I’d expect the gradient of the L2 norm of a vector of ones to be 2. The gradient is as I expect when I roll my own norm function (l2_norm in mwe below). The gradient is not what I expect when I call torch.linalg.norm. Is there some implementation detail about torch.linalg.norm that I need to know in order to understand what it thinks the gradient should be?

expected grad of l-2 norm: tensor([2., 2., 2.])
grad of l-1 norm: tensor([3., 3., 3.])
grad of l-2 norm: tensor([0.5774, 0.5774, 0.5774])
grad of l-3 norm: tensor([0.4807, 0.4807, 0.4807])

import torch

x = torch.ones(3, requires_grad=True)

def l2_norm(x):
    """Derivative of L2 norm is 2x."""
    return torch.sum((x * x.detach()) ** 2)

l2_norm(x).backward()
print(f"expected grad of l-2 norm: {x.grad}")
x.grad.zero_()

for p in [1, 2, 3]:
    torch.linalg.vector_norm(x, ord=p).backward()
    print(f"grad of l-{p} norm: {x.grad}")
    x.grad.zero_()

AlphaBetaGamma96 · February 19, 2022, 3:32pm

Your definition of the L2-norm is incorrect, hence why you’re getting a different result to PyTorch.

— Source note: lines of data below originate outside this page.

   11.100000    2.764274    2.867985    2.693982
   11.200000    2.709026    2.750523    2.627408
   11.300000    2.570165    2.546412    2.507101
   11.400000    2.364499    2.456236    2.348079
   11.500000    2.329372    2.349086    2.267761
   11.600000    2.295313    2.213287    2.200845
   11.700000    2.165694    2.092309    2.142811
   11.800000    2.082908    2.023385    2.098870
   11.900000    2.074377    2.027757    2.067929
   12.000000    2.010580    1.982076    2.032475
   12.100000    1.903275    1.895289    2.042269
   12.200000    1.826789    1.841442    2.120924
   12.300000    1.883719    1.842809    2.167509
   12.400000    1.926140    1.842087    2.129741
   12.500000    1.920986    1.832893    2.057030
   12.600000    1.895853    1.840275    2.047336
   12.700000    1.906072    1.814893    2.004350
   13.000000    1.902188    1.826913    1.990905
   13.500000    1.784945    1.764299    2.005455
   14.000000    1.610176    1.676125    1.578676
   14.500000    1.309583    1.392945    1.374214
   15.000000    1.134212    1.177433    1.213831
   15.500000    1.012120    1.083955    1.066533
   16.000000    0.926010    0.983171    1.050954
   16.500000    1.097188    1.114238    1.333001
   17.000000    1.263513    1.239601    1.363661
   17.500000    1.228046    1.243296    1.248012
   18.000000    1.175696    1.162909    1.578754
   18.500000    1.073018    1.042493    0.910243
   19.000000    0.907025    0.866475    0.822788
   19.500000    0.615316    0.604184    0.578850
   20.000000    0.560328    0.551584    0.502250
   20.500000    0.475922    0.477279    0.477241
   21.000000    0.452043    0.438293    0.404124
   21.500000    0.372088    0.380081    0.379393
   22.000000    0.302830    0.307403    0.308404
   22.500000    0.259167    0.268398    0.264604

Here’s the correct definition,

import torch

x = torch.ones(3, requires_grad=True)

def l2_norm(x):
    """Derivative of L2 norm is 2x."""
    #return torch.sum((x * x.detach()) ** 2) #wrong
    return x.pow(2).sum(-1).sqrt()           #correct

l2_norm(x).backward()
print(f"expected grad of l-2 norm: {x.grad}")
x.grad.zero_()

for p in [1, 2, 3]:
    torch.linalg.vector_norm(x, ord=p).backward()
    print(f"grad of l-{p} norm: {x.grad}")
    x.grad.zero_()

This returns

expected grad of l-2 norm: tensor([0.5774, 0.5774, 0.5774])
grad of l-1 norm: tensor([1., 1., 1.])
grad of l-2 norm: tensor([0.5774, 0.5774, 0.5774])
grad of l-3 norm: tensor([0.4807, 0.4807, 0.4807])

as expected!

TL;DR - you forgot the sqrt on your L2-norm definition. Also, there’s no need to detach the 2nd x either!

ndronen · February 19, 2022, 3:56pm

Thanks for finding that bug. I still have a question: Why is torch’s gradient different than 2x? I’m assuming that e.g. this applies.

AlphaBetaGamma96 · February 19, 2022, 4:29pm

That’s the gradient of the square of the norm, not the gradient of the norm itself. So they’re different functions you’re differentiating, and hence have different answers.

ndronen · February 19, 2022, 4:37pm

Yup, just figured that out. I wasn’t looking at the definition closely enough. Thanks!